A NASCAR Cup Series Pit Crew member earns from $80,000 to $120,000 per season, while engineers and specialists can earn from $150,000 to $250,000 per season. While salaries of specific team members are difficult to determine.

How Much do NASCAR Teams Make?

NASCAR racing isn’t a cheap sport. To compete at NASCAR’s top-tier Cup Series, NASCAR teams spend a reported $400,000 per race week for a season expenditure of $15 million. As these costs are eye-wateringly high, NASCAR teams need to generate funds through sponsorship deals and race winnings. For winning the coveted Daytona 500, NASCAR teams will walk away with a $2 million paycheck.

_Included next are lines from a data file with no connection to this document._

First-principles data

crystal  symmetry  case  method  remark  result
Ba₂P₂TeO₉  P-1  Sb_Te  r2SCAN with HSE06 band edges  -  acceptor level (-/0) above Ev 2.02 eV; acceptor level (-/0) below Ec 3.14 eV
ZrS3  Cmcm  P on S's site, site 8g at 0.2 0.91 0.25  HSE  further charges may be stable  transition level (+/3+) above Ev 0.29 eV; transition level (+/3+) below Ec 1.53 eV; donor level (0/+) above Ev 0.80 eV; donor level (0/+) below Ec 1.03 eV; acceptor level (-/0) above Ev 1.18 eV; acceptor level (-/0) below Ec 0.65 eV
InAl7N8  Cm  N vacancy, site 4b at 0.03 0.27 0.19  r2SCAN with HSE06 band edges  further charges may be stable  triple donor level (2+/3+) above Ev 0.19 eV; triple donor level (2+/3+) below Ec 4.34 eV; double donor level (+/2+) above Ev 0.52 eV; double donor level (+/2+) below Ec 4.01 eV; donor level (0/+) above Ev 3.78 eV; donor level (0/+) below Ec 0.75 eV
α-quartz SiO₂  -  (Mg_Si–Hᵢ) defect complex  HSE  -  acceptor level (-/0) above Ev 1.93 eV; acceptor level (-/0) below Ec 5.85 eV
ordered Hg₀.₅Cd₀.₅S  Pna2₁  V_Hg  r2SCAN+rVV10 with HSE06 band edges  further charges may be stable  transition level (0/2+) above Ev 0.62 eV; transition level (0/2+) below Ec 0.71 eV; transition level (2-/0) above Ev 0.64 eV; transition level (2-/0) below Ec 0.68 eV
Cu6TaNbSe8  F-43m  W on Ta's site  DD-RSH-CAM  further charges may be stable  donor level (0/+) above Ev 1.53 eV; donor level (0/+) below Ec 1.20 eV; acceptor level (-/0) above Ev 2.51 eV; acceptor level (-/0) below Ec 0.23 eV
InAsSe₃  Cmc2₁  Se_In  DD-RSH-CAM  further charges may be stable  transition level (-/+) above Ev 0.68 eV; transition level (-/+) below Ec 0.57 eV
ZnAl₁₀O₁₆  R3m  V_O, Wyck. 9b, frac. coords. 0.19 0.81 0.02  DD-RSH-CAM  further charges may be stable  double donor level (+/2+) above Ev 4.58 eV; double donor level (+/2+) below Ec 3.92 eV; donor level (0/+) above Ev 5.01 eV; donor level (0/+) below Ec 3.50 eV
scheelite-type ZrSiO₄  -  Hᵢ  DD-RSH-CAM  -  transition level (-/+) above Ev 5.61 eV; transition level (-/+) below Ec 1.70 eV
MgGaF₅  C222₁  Li_Mg  r2SCAN with HSE06 band edges  further charges may be stable  acceptor level (-/0) above Ev 3.14 eV; acceptor level (-/0) below Ec 5.20 eV
SrSnS₃  Pnma  Mn_Sn  r2SCAN with HSE06 band edges  further charges may be stable  acceptor level (-/0) above Ev 1.04 eV; acceptor level (-/0) below Ec 0.57 eV
Rb₂Hg₃S₄  Ibam  Hg_S  HSE  -  transition level (0/2+) above Ev 1.62 eV; transition level (0/2+) below Ec 1.10 eV; transition level (2-/0) above Ev 2.30 eV; transition level (2-/0) below Ec 0.43 eV
AsS  Pbcn  P_S, 8d: 0.12, 0.07, 0.67  r2SCAN+rVV10 with HSE06 band edges  further charges may be stable  transition level (-/+) above Ev 0.11 eV; transition level (-/+) below Ec 1.10 eV
CaZnOS  P63mc  O on S's site  HSE  -  transition level (2-/0) above Ev 3.78 eV; transition level (2-/0) below Ec 0.26 eV
β-Ga₂O₃  -  (S_O–Si_Ga) defect complex  HSE  -  transition level (+/3+) above Ev 1.18 eV; transition level (+/3+) below Ec 3.00 eV
eulytite-type Bi₄Ge₃O₁₂  -  Bi_Ge  HSE  -  transition level (3-/-) above Ev 3.72 eV; transition level (3-/-) below Ec 1.24 eV
CeHf₃O₈  P-1  V_Hf, on the 2i (0.23, 0.71, 0.99) site  r2SCAN with HSE06 band edges  further charges may be stable  transition level (4-/-) above Ev 1.77 eV; transition level (4-/-) below Ec 2.15 eV
Ba₃Y₂O₆  I4/mmm  K_Ba, atomic position 4e: 0, 0, 0.18  r2SCAN with HSE06 band edges  -  acceptor level (-/0) above Ev 0.63 eV; acceptor level (-/0) below Ec 3.36 eV
BaS₃  P-42₁m  O_S, atomic position 4e: 0.18, 0.68, 0.48  r2SCAN+rVV10 with HSE06 band edges  further charges may be stable  donor level (0/+) above Ev 0.56 eV; donor level (0/+) below Ec 1.91 eV
YPtSb  F-43m  Hᵢ  r2SCAN with HSE06 band edges  -  transition level (-/+) above Ev 0.21 eV; transition level (-/+) below Ec 0.58 eV
Sr5Ge2N6  C2/c  La on Sr's site, site 8f at 0.16 0.41 0.72  HSE  -  donor level (0/+) above Ev 2.51 eV; donor level (0/+) below Ec 0.00 eV
AgCoO₂  P6₃/mmc  Ni_Co  HSE  -  donor level (0/+) above Ev 0.40 eV; donor level (0/+) below Ec 2.36 eV; acceptor level (-/0) above Ev 1.38 eV; acceptor level (-/0) below Ec 1.38 eV
Ge₃O₄  P4₂/mbc  V_O, on the 8g position, fractional coordinates 0.33, 0.83, 0.25  HSE  further charges may be stable  double donor level (+/2+) above Ev 0.69 eV; double donor level (+/2+) below Ec 2.49 eV; donor level (0/+) above Ev 1.23 eV; donor level (0/+) below Ec 1.94 eV; acceptor level (-/0) above Ev 2.23 eV; acceptor level (-/0) below Ec 0.95 eV
ScI3  R-3  Te on I's site  HSE  -  donor level (0/+) above Ev 0.79 eV; donor level (0/+) below Ec 2.25 eV; acceptor level (-/0) above Ev 1.44 eV; acceptor level (-/0) below Ec 1.60 eV
orthorhombic ZnSiN2  Pna21  O on N's site, site 4a at 0.06 0.6 0.35  r2SCAN with HSE06 band edges  further charges may be stable  transition level (-/+) above Ev 4.67 eV; transition level (-/+) below Ec 0.18 eV
corundum (Al₂O₃)  -  (C_Al–Cl_O) defect complex  r²SCAN  a lower state of C_Al–Cl_O(+3) may be missing; C_Al–Cl_O can rearrange into a lower defect  triple donor level (2+/3+) above Ev -0.01 eV
Li4GeO4  Cmcm  O vacancy, site 8f at 0 0.2 0.51  r2SCAN with HSE06 band edges  further charges may be stable  double donor level (+/2+) above Ev 2.05 eV; double donor level (+/2+) below Ec 4.14 eV; donor level (0/+) above Ev 2.52 eV; donor level (0/+) below Ec 3.67 eV
ordered InAs₀.₂₅P₀.₇₅  Amm2  Se_P, 4d site at (0, 0.25, 0.62)  DD-RSH-CAM  -  donor level (0/+) above Ev 1.14 eV; donor level (0/+) below Ec 0.00 eV
2H-WS₂  P6₃/mmc  Ni_W  HSE  -  acceptor level (-/0) above Ev 0.70 eV; acceptor level (-/0) below Ec 0.96 eV; double acceptor level (2-/-) above Ev 1.49 eV; double acceptor level (2-/-) below Ec 0.17 eV
ordered Sn₀.₅Ge₀.₅O₂  Cmmm  Sb_Ge  r2SCAN with HSE06 band edges  -  donor level (0/+) above Ev 2.95 eV; donor level (0/+) below Ec 0.02 eV
PbTeO₃  P4₁  Te_Pb  r2SCAN with HSE06 band edges  -  transition level (0/2+) above Ev 2.51 eV; transition level (0/2+) below Ec 1.31 eV; transition level (2-/0) above Ev 2.69 eV; transition level (2-/0) below Ec 1.13 eV
4H-SiC  P63mc  Si vacancy  HSE  v_Si(-4) may not be converged; v_Si can rearrange into a lower defect  transition level (4-/3-) above Ev 3.11 eV; transition level (4-/3-) below Ec 0.03 eV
r2SCAN+D3(BJ) gives the Sn_Ge defect in GeS2 (germanium disulphide) [P4_2/nmc] (1 in 8) a substitution energy E_sub of -0.02 eV.
r2SCAN meta-GGA gives a vanadium substitutional on titanium in TiAl2 [P6_3/mmc] (1 in 12) a density of states within about 0.4 eV of the Fermi energy of 0.430 states/eV per atom.
HSE06 hybrid DFT predicts that CeCuAl [P-62m] has a density of states within about 0.2 eV of the Fermi energy of 0.452 states/eV per atom, an electron spin polarization in an energy window around E_F of 5.52 % and a largest atomic spin magnetic moment of 0.997 μ_B.
r2SCAN meta-GGA predicts that ordered Hf0.25Zr0.75Co [Pmmm] has a density of states within about 0.4 eV of the Fermi energy of 1.104 states/eV per atom.
OFR2 predicts that the V_Hf^0 defect in ScHfCo4 [F-43m] (24-atom cell, from the pure elements) (remark: doubtful: it includes the strain energy of another functional's geometry) has an E_form of 1.89 eV.
HLE16 predicts that a neutral S vacancy (site 7 of 10) in ZrTi2Sn2S10 [P3m1] (45-atom cell) has a calculated max. energy gap near E_F of 0.207 eV and a calculated energy of the lowest unoccupied state relative to the highest occupied state of 0.207 eV.
OFR2 predicts that the V_Si^0 defect (site 3 of 5) in SnSi5 [Cmc2_1] (36-atom cell, Sn-rich) (remark: doubtful: it includes the strain energy of another functional's geometry) has an E_form of 3.24 eV.
HSE06 hybrid DFT gives Cs substituting for Ba (7-fold site) in Ba2MgAs2 [Cmc21] (1 in 12) (remark: doubtful: the k-mesh, or the interpolation on it, may be too coarse) a calculated max. energy gap near E_F of 1.420 eV.
GGA-PBEsol gives the (010) surface of CuGa2AsSe2 [Cmc21] (10.3 Å film) a conduction band minimum below the vacuum level of 4.07 eV.
N12 gives ZrCuGe [I4/mmm] a density of states within about 0.4 eV of the Fermi energy of 0.337 states/eV per atom.
r2SCAN meta-GGA gives the (100) face of LaPtRhGe2 [P4/nmm] (6.4 Å film) an electron work function of 3.97 eV.
r2SCAN meta-GGA gives the (110) face of Pd3AuZn4 [P4/mmm] (8.2 Å film) an average nearest-neighbour interatomic distance of 2.611 Å, a slab thickness d between the centres of the outermost atoms of 6.282 Å and a minimum interatomic distance of 2.540 Å.
r2SCAN meta-GGA gives the (10-11) face of SrAs2O6 [P6_3/mcm] (3.9 Å film) a surface energy of 0.69 J/m².
PBEsol+DMFT gives the In_Cr^0 defect in InCrO3 [R-3] (40-atom cell) a largest paramagnetic-state d-shell local moment at long times of 2.931 μ_B and a maximum instantaneous local moment of a d shell of 3.065 μ_B.
r2SCAN meta-GGA predicts that the V_P^0 defect (site 2 of 2) in ordered In0.5Ga0.5P0.75As0.25 [Amm2] (32-atom cell, from the pure elements) has an E_form of 2.69 eV.
optPBE-vdW gives the (001) face of CoAl12 [Im-3] (11.1 Å film) (remark: doubtful: it includes the strain energy of another functional's geometry) a surface energy of 0.96 J/m².
r2SCAN+rVV10 predicts that the Br_S defect (site 1 of 2) in a sheet of ZrTiSnS6 (1 in 24) has a largest atomic spin magnetic moment of 0.153 μ_B.
GGA-PBEsol predicts that the V_O^0 defect (site 2 of 3) in KTaO3 (potassium metatantalate) [C2/m] (30-atom cell) (remark: doubtful: differences from other cells or methods may come from unequal k-meshes, smearings or other settings) has a largest atomic spin magnetic moment of 0.375 μ_B.
GGA-PBEsol predicts that CoPtCu2 [I4/mmm] has a formation energy per atom of 0.05 eV/atom.
r2SCAN meta-GGA gives the Co_Zn defect in Ti2ZnN [P6_3/mmc] (1 in 8) a substitution energy E_sub of 0.95 eV.
GGA-PBEsol predicts that a neutral Ga-on-Al antisite (site 2 of 3) in Ga3Al4BN8 [Cm] (32-atom cell, from the pure elements) has an E_form of 1.85 eV.
DFT-LDA predicts that the (10-10) surface of Zr2N [P-3m1] (14.1 Å film) has an electron work function of 2.52 eV.
GGA-PBEsol gives a neutral Ga vacancy in Sc2CuGa2 [P4/mbm] (30-atom cell) a density of states within about 0.4 eV of the Fermi energy of 0.675 states/eV per atom.
PBEsol+DMFT gives Sr2Mn3As2O2 [I4/mmm] a largest paramagnetic-state d-shell local moment at long times of 4.366 μ_B and a maximum instantaneous local moment of a d shell of 4.439 μ_B.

While prize monies don’t pay for all the bills, NASCAR teams depend on sponsors not for success but for survival. With a number of sponsors for each car team, each contribution goes a long way to paying salaries, repairing and replacing parts, developing race cars for more performance, and the day-to-day functions of the team organization.

Do NASCAR Teams Have the Same Sponsors?

Basically, there are three tiers of NASCAR sponsorship: contingency sponsors; associate sponsors and primary sponsors. Furthermore, sponsors are able to support at different levels of NASCAR too: at series and race track/event level, team level and driver level.

Sponsoring a NASCAR team is similar to other professional sports, where sponsors attain rights to the use of logos, team members and are considered “Official Partners” of the team. These are the stickers you’ll see spread over the individual race cars.

Large, successful team organizations might have multiple sponsors for each of their car teams, while smaller teams might share sponsors across their car teams. Sponsorship money ranges from product support (such as items ranging from tires to engine lubricants) to approximately $40 million per season. This is a sport to rival any successful business.